Thursday, August 28, 2008

Fantasy: Gateway 2008 Characters (the other two)

Here are the other two pregens for this Sunday:

Sister Morwyn, Fae Priestess of the Maiden
Gurtúz, Holy Inquisitor

These two couldn't be more different, really.

I also updated some of the other characters I already posted. Minor stuff, really -- rewording some aspects, editing some phases, that kind of thing.

I made a little cheat sheet, too. If it proves useful on Sunday, I'll post that as well.

2 comments:

Unknown said...

Yay! I was waiting to read these!

Magic Stress:
Interesting Idea.
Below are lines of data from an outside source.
Estimates, from a fitted model

# ML-estimated volume per atom [Å³ per atom]; ML-estimated CTE [ppm/K]
YH7C4SBr2O2 = 13.92, 25.4
MnBi4S6.97O0.03 = 24.4, 13.7
Bi6Pb8OF32 = 15.63, 22.0
K2MoBr4O14 = 16.03, 40.5
SrSO3 = 14.30, 18.6
SnH10Ge4NO2 = 13.31, 20.9
Na2PdF6 = 12.99, 28.5
Cr2SiH4S6 = 16.66, 15.1
Ni0.27Zn0.73Fe2O4 = 10.56, 8.9
Li4P4H7Ru2O18 = 9.67, 14.3
Ba2CoO3F = 16.45, 14.2
Na3Ca3GaSb4 = 29.3, 19.9
As4H4NClO6 = 13.14, 23.3
ScAsO4 = 11.30, 6.1
BaSi4Ag9 [I4/mcm] = 18.32, 17.9
V2CuP2H8O14 = 9.65, 12.8
DyH3Br4O10 = 14.28, 32.1
C2ClLi6NO4Se2 [P2_1/c] = 14.65, 23.8
EuSrVMoO6 = 12.25, 9.8
FeSr2H6O6 = 9.61, 17.4
CuTl2I4 = 36.9, 27.0
ZnGa3P3 = 19.79, 8.4
Fe5PbSe6O24 = 13.60, 11.3
Pd2FeAs2 = 15.29, 14.4
SmSiPd = 19.82, 11.6
Zn4GeO6 = 12.07, 4.7
KFeO = 19.39, 23.8
SrEr2S4 = 23.9, 11.5
SrCaPO4F [P21/c] = 13.04, 13.7
BaOs2Ge2 = 20.9, 9.3
K2NbH3O2 [Pna21] = 15.27, 24.0
Cs3GdW3S12 = 29.4, 20.1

I like the play mechanic of taking consequences for casting too much. I don't think it would work for my implementation, but that's just more to do with the rules of the "realm" I'm working in. I see something like the nosebleeds the father in "Firestarter" used to get, or perhaps more severe consequences like "Burned out talent" where the caster wouldn't be able to caster for a week (or worse?)
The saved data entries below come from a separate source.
Estimates, from a fitted model

# ML-estimated refractive index n; ML-estimated modulus of rigidity [GPa]; ML-estimated melting temperature T_m [kelvins]
K₂Ta₂Ti₂Al₂O₁₃ | 1.98 64 1700
Br2H8SO4 | 1.60 7.4 410
Ca0.35Sr0.33Mn0.3136Au0.0064F2 | 1.44 31.8 1300
F₂ | 1.41 3.52 78
NaLi₂Cd₄SbO₈ | 2.01 46.8 1500
Rb₂Tb₂Ge₃O₁₀ | 1.74 38.4 1600
IrC₃O₃ | 1.89 11.3 760
P4bm SrLaCuBO₅ | 2.07 61 1800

Estimates, from a fitted model

# ML-estimated highest zone-centre phonon frequency [cm-1]; ML-estimated formation enthalpy [eV/atom]
La3Ga5Se12: 280 -1.3
KNb(GeO3)3: 990 -2.2
B12W: 1100 -0.09
CrSeBr: 290 -0.9
Rb2Dy4Tl3.98Na0.02S9: 280 -1.6
PtCrO2: 720 -1.6
Rb(ReS3)2: 480 -0.66
Cs5HfAs3 (No. 14): 230 -0.68
AgO2: 730 0.08
Ag2Te3O8: 750 -0.9
NaZnCO3F: 1600 -2.0
Na2Cu(WO4)2: 950 -2.1
Cl6CoRb2: 340 -1.5
Li4CdAs2: 380 -0.67
Ca0.93Fe0.07O: 420 -3.1
Sr1.79La0.21RhO4: 690 -2.4
Li2CuAs2O7: 980 -1.7
BrNO: 1500 0.08
K2MnO2: 500 -1.7
HoSc2F9 (No. 164): 590 -4.3
SrGaGeH: 1100 -0.48
NaVOF4: 980 -2.8
Nb2NiSe6 (No. 60): 310 -0.74
YMg3P3 (P63/mmc): 350 -1.1
GaAs0.47P0.53: 370 -0.46
DySi2In2: 340 -0.35
KSi2As2: 500 -0.39
Sr2TiSnO6: 790 -3.0
Ge3Ni2S3: 380 -0.37
Nd0.85La0.15MnO3: 620 -3.0
Cu2H6Ru (Fm-3m): 1600 0.10
Mo0.15Ir0.85O2: 800 -1.0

I wonder how this might expand into "stealing" unused stress from other casters, or perhaps be used to pool it from other casters in a "coven"?

Spells:
Mindstrike - I like the restriction on the consequences. However, do you envision any "coolness" as a result of possible spin?
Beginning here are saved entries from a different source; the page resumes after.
ML estimates for real and hypothetical materials (not calculations)

compound, symmetry, method, Im ε_inter at ħω = 1.5 eV
Y2In7Cu8O6, "P4mm, #99", ML-r2SCAN meta-GGA, 12.1
YIr2Bi2, I4/mmm, ML-r2SCAN meta-GGA, 20.1
Sn4Ge2Bi4Sb2Pt3, "Cm, #8", ML-r²SCAN+rVV10, 36.2
GaMg2La, "F-43m, #216", ML-r2SCAN meta-GGA, 32.7
HfB4Zn2Co, "P4/mmm, #123", ML-r2SCAN meta-GGA, 24.1
Mg3Zr8Cu2Ir3, "R3m, #160", ML-r2SCAN meta-GGA, 26.3
CaMgAl3, I-4m2, ML-r2SCAN meta-GGA, 28.8
CaYRh2Ga2, "P-3m1, #164", ML-r2SCAN meta-GGA, 20.5
Pt7PbSb2, "I4/mmm, #139", ML-r2SCAN meta-GGA, 34.7
Ba4Ge3BiAu7, "I-43m, #217", ML-r2SCAN meta-GGA, 16.8
Ni6CrPt, P4/mmm, ML-r2SCAN meta-GGA, 39.3
SrTiAlSn, P21, ML-r2SCAN meta-GGA, 17.3
CaLa2Al12Ga3Ni6, "P21/c, #14", ML-r2SCAN meta-GGA, 23.1
Rh7In3, P-6m2, ML-r2SCAN meta-GGA, 35.5
Ce6Y3Zr2ScCo6N2, "P-3m1, #164", ML-r2SCAN meta-GGA, 25.7
ZrSc6In2W2N8, R-3m, ML-r²SCAN+rVV10, 20.9
La2TbNF, I-4m2, ML-r2SCAN meta-GGA, 13.3
ScMg5Ag6, Immm, ML-r2SCAN meta-GGA, 23.0
Mg3Al3Cu3Ge2C, "P31m, #157", ML-r2SCAN meta-GGA, 12.3
Hf2Mo2Al3, "P6/mmm, #191", ML-r2SCAN meta-GGA, 29.9
FeCoAgAl, "Pmmm, #47", ML-r2SCAN meta-GGA, 21.7
Zn7NiBi24O8, "P3m1, #156", ML-r2SCAN meta-GGA, 21.7
AuRh11Ga, "C2/m, #12", ML-r2SCAN meta-GGA, 48.2
CaMn2Ga9, "P6/mmm, #191", ML-r2SCAN meta-GGA, 34.6
La2PdAg4Sn3, "P-4m2, #115", ML-r2SCAN meta-GGA, 17.3
Hf5VSc2, "P-4m2, #115", ML-r2SCAN meta-GGA, 26.4
YHfAl2, Cmmm, ML-r2SCAN meta-GGA, 22.4
BaCu9Zn4, "I4/mcm, #140", ML-r2SCAN meta-GGA, 18.2
Eu2Ni2La3, "C2/m, #12", ML-r2SCAN meta-GGA, 23.8
ErCo2H2B, "P4/mmm, #123", ML-r2SCAN meta-GGA, 22.7
Zr8Zn2AgBiC4, "Cm, #8", ML-r2SCAN meta-GGA, 21.0
Th3Fe4Co2Si6, "P4mm, #99", ML-r2SCAN meta-GGA, 23.1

Although the idea of spin and successes wasn't something I saw in Rob Donoghue's "Skyfall" either. Spellcasting was just pass/fail there also. I haven't seen any of the Dresden Files stuff, so I don't know what's going on there either.

Nature's Fury - As I read it, I was interested to note that you didn't do some aspect like "Barely Contained" or "Berserk" to go with it. So in the determining of the aspect, does the Caster determine the specific aspect placed on the target? Could a caster put it on an enemy target and then have it just as easily attack it's own side as the caster's side? (just thinking, s'all.)

Now I haven't really researched it against your prior information, but it doesn't seem like you make a distinction between manipulation of magic by someone "sanctioned" by the religion versus a heretic. Or is that even a possibility in your gameworld? With the Inquisition overtones, I would imagine so.

Mike Olson said...

It should be noted that, in the setting, there is no "divine magic," per se -- most magic is either a matter of skill and willpower (Magecraft, Summoning) or craft (Artifice, Alchemy).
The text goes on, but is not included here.